NASA missions in orbit have for the first time allowed scientists to observe the Moon's "dancing tide" swaying with Earth's gravitational pull.
The team drew on studies by NASA's Lunar Reconnaissance Orbiter (LRO), which has been investigating the moon since 2009, and by NASA's Gravity Recovery and Interior Laboratory (GRAIL) mission. Since these spacecraft orbit around the Moon, scientists could assess the orb from every angle, not just from the side seen from Earth.
"The deformation of the moon due to Earth's pull is very challenging to measure, but learning more about it gives us clues about the interior of the Moon," Erwan Mazarico, from NASA's Goddard Space Flight Center, said in a news release.
The Moon's lopsided shape can be explained by its gravitational tug-of-war with Earth.
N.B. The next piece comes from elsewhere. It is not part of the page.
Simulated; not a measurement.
{"formula": "Mg2TeSe", "space_group": "Cm", "property": "point defect", "of": {"defect": "Se vacancy", "site": ["Se", "2a", 0.9257, 0, 0.2862]}, "method": {"name": "r²SCAN+rVV10 supercell at one k-point, searched from several starting structures in PBEsol, corrected for its size, and set against HSE06's band edges", "program": "VASP 6.6.1, with our DFT code for the band edges and the permittivity, and pydefect 0.10.1 for the correction", "known_error": "Seven anion vacancies' levels were 0.6 eV from measured ones on average; formation energies were 0.5 eV off for Schottky and Frenkel pairs, nearly all in halides, and a like calculation of neutral oxygen vacancies was 0.8 eV off."}, "notes": ["Charges from +2 to −2 were calculated, in a supercell of 48 atoms whose images lie 11.5 Å apart. There, at one mean-value k-point, away from Γ, VASP relaxed 14 defect structures with PBEsol, and then, with r²SCAN+rVV10, the best at each charge that the defect held. A relaxation stops, often at its first step in the second functional, once it is predicted to gain under 4 meV more in the first or 8 meV in the second, and that gain is counted. One that runs out of steps may have up to 50 meV left. The size correction (after Kumagai and Oba) uses a static permittivity of 7.0 to 7.1 by axis. Of two sites it is on the one that is lowest at a charge of +2, by 0.14 eV in PBEsol. Its other charges were started only there, and on another site its levels may differ.", "The remaining notes are on the crystal's structure and ground state.", "The gap in r²SCAN+rVV10 is typically 20 to 30% too narrow, by our tests.", "With spin–orbit coupling a gap in r²SCAN+rVV10 is usually too narrow, so it needn't be nearer the real one than the gap without."], "caution": "Some of these results are doubtful; see the notes after them.", "values": {"host_band_gap_eV": 3.01, "stable_charges": [2, 0, -1], "further_charges_may_be_stable": true, "transition_levels": [{"charges": "+2/0", "above_valence_band_eV": 1.41, "below_conduction_band_eV": 1.6}, {"charges": "0/-1", "above_valence_band_eV": 2.76, "below_conduction_band_eV": 0.25}], "formation_energy_with_fermi_level_at_valence_band_top_eV": {"+2": -1.22, "+1": 0.29, "0": 1.61, "-1": 4.36, "-2": 7.81}, "formation_energy_with_fermi_level_in_mid_gap_eV": 1.61, "growth_for_these_energies": {"favours_the_defect": "most", "chemical_potentials_from_elements_at_0_K_eV": {"Se": -2.95}, "in_equilibrium_with": ["the phases into which the crystal would decompose, in its place", "elemental Mg", "solid MgSe from the Materials Project"]}, "opposite_growth": {"chemical_potentials_from_elements_at_0_K_eV": {"Se": -0.98}, "in_equilibrium_with": ["the phases into which the crystal would decompose, in its place", "solid MgSe from the Materials Project", "solid MgTe from the Materials Project", "solid MgTe₂ from the Materials Project"], "adds_to_formation_energy_eV": 1.97}, "unpaired_electrons": {"+2": 0, "0": 0, "-1": 1}, "capture_of_a_carrier": {"charge_before": 1, "captures": "hole", "zero_phonon_line_eV": 1.51, "relaxation_energy_eV": 1.19, "mean_phonon_energy_meV": 19, "huang_rhys_factor": 61.5, "classical_barrier_to_nonradiative_capture_eV": 0.02, "emission_peak_if_radiative_eV": null, "emission_width_at_300_K_eV": null}}, "structure": {"cell": {"a": 14.476, "b": 4.377, "c": 7.567, "beta": 100.3}, "sites": [["Mg", "2a", 0, 0, 0], ["Mg", "2a", 0.2345, 0, 0.7426], ["Mg", "2a", 0.4795, 0, 0.4596], ["Mg", "2a", 0.7451, 0, 0.2121], ["Te", "2a", 0.4294, 0, 0.7971], ["Te", "2a", 0.6741, 0, 0.5307], ["Se", "2a", 0.1814, 0, 0.0488], ["Se", "2a", 0.9257, 0, 0.2862]], "relaxed_in": "r²SCAN+rVV10", "starting_structure": "a calculated one from the Alexandria database"}, "ground_state": {"method": "r²SCAN+rVV10", "program": "our DFT code", "energy_above_hull_meV_per_atom": 26, "magnetic_order": "none"}, "notes_on_the_results": {"notes": ["Aligned by the mean electrostatic potential, HSE06's valence-band top lies 0.29 eV below r²SCAN+rVV10's, and its conduction-band bottom level with r²SCAN+rVV10's, whose gap is 2.72 eV with the supercell's settings. These values leave out spin–orbit coupling, which narrows the ground state's gap by 0.10 eV. Unless it is said below, a deep level stays put while those edges move, so its depth changes by that edge's shift.", "The level (+2/0) takes more than one electron at once, but there the charge +1 lies 0.09 eV higher, so near that a negative U isn't shown.", "At a charge of +2, its 4 nearest Mg (at first 2.59 Å away) move about 0.8 Å outwards. At a charge of 0, its 4 nearest Mg (at first 2.59 Å away) move about 0.3 Å inwards. At a charge of −1, with one unpaired electron and 46% of the atoms' spin on three Mg, its 4 nearest Mg (at first 2.59 Å away) move by 0.3 to 0.5 Å inwards.", "These energies put the crystal 26 meV per atom above its competing phases of other formulas, which is within the functional's error, so it is taken as level with them, which narrows the chemical potentials' range or fixes them.", "At a charge of +1 the defect can capture a hole from the valence-band top, which frees 1.51 eV. The atoms then move, by 7.1 amu^½ Å in mass-weighted distance, and give 1.19 eV to phonons, so the emission peaks at 0.32 eV. Of that relaxation, 0.20 eV is the correction for the cell's size, mostly for the ions' polarisation beyond it. The motion and its forces are only those within the cell. By the forces that set off that motion, the phonons' mean energy is 19 meV, and so the Huang–Rhys factor is 61. That makes the band 0.36 eV wide at half its height in the cold, and 0.60 eV at 300 K. The two states' parabolas cross 0.02 eV up, which is the classical barrier to capture without light. Any error in HSE06's gap passes into these energies. This capture is at the level (+2/+1), 1.51 eV above the valence-band top and 1.50 eV below the conduction-band bottom. That isn't among the levels above, since the state at a charge of +1 misses being stable by 0.09 eV where it comes nearest. In that state, with one unpaired electron, its 4 nearest Mg (at first 2.59 Å away) move about 0.15 Å outwards. Stiff modes rule the phonons' mean energy, so the Huang–Rhys factor is a lower bound. By these energies so much of what the capture frees goes to phonons that it would hardly give light, so its peak and width are only for information. In our tests in GaN, this method's emission peaks were 0.15 to 0.9 eV too low.", "With the Fermi level less than 0.61 eV above the valence-band top its energy is below zero, so it would form until it had pushed the Fermi level back.", "HSE06 often makes so wide a gap too narrow, by a few tenths of an eV or, in the widest, by over 2 eV, so levels may lie further from one edge or both than is given, and one just inside the true gap may be missed. The edges' error also passes into the formation energies of charged states, and of those with a shallow or localised carrier.", "Another form of this crystal is 3 meV per atom lower, so this one may be unstable to a distortion that this supercell can't hold."]}, "run_times": {"this_property": ["Our DFT code, r²SCAN single point, 2 runs (8 atoms): 9 s (48 k-points) and 21 s (160 k-points) on 4 vCPUs (AMD EPYC).", "Our DFT code, r²SCAN single point with band energies, 3 runs (8 atoms, 48 k-points): from 12 s (bands at 16 k-points) to 26 s (bands at 97 k-points) on 4 vCPUs (AMD EPYC), summing to 50 s.", "Our DFT code, HSE06 single point with band energies (8 atoms, 48 k-points, bands at 1 k-point): 46 s on 16 vCPUs (AMD EPYC).", "Our DFT code, r²SCAN single point with band energies (8 atoms, 80 k-points, bands at 4 k-points): 24 s on 4 vCPUs (Intel Xeon).", "Our DFT code, r²SCAN DFPT Γ-point phonons, permittivity and Born charges with their ground state (8 atoms, 72 k-points, further k-points of its own for the field's response): 55 s on 16 vCPUs (Intel Xeon).", "pydefect, finite-size charge corrections, 17 runs: 2 to 3 s each on 4 vCPUs (Intel Xeon), summing to 37 s.", "Its runs, timed or not, include those on the perfect crystal, and any on an element, but not those behind its hull of competing phases."]}}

The mutual pulling of the two planetary bodies, in fact, is powerful enough to stretch each one into the shape of an egg with their ends pointing toward one another. On Earth, this affect can drive the tides of the oceans.
It's difficult to detect Earth's affect on the Moon, given that the Moon is mostly solid except for its small core. Even so, there's still enough pull so that a 20-inch-high bulge is created on its near and far sides. What's more interesting is that this bulge shifts over time, demonstrating that the Moon actually sways with Earth's movements in a cosmic dance.
"If nothing changed on the Moon - if there were no lunar body tide or if its tide were completely static - then every time scientists measured the surface height at a particular location, they would get the same value," said co-author Mike Barker, a Sigma Space Corporation scientist based at Goddard.
To further investigate the tide's signature, scientists took data from LRO's Lunar Orbiter Laser Altimeter (LOLA), which mapped the height of features on the Moon's surface. They were able to take a more direct measurement of the lunar body tide and receive much more comprehensive coverage than ever before.
In turn, it could help with future studies when it comes to gravitational forces that shape the Moon and its dancing partner Earth.
The findings are published in the journal Geophysical Research Letters.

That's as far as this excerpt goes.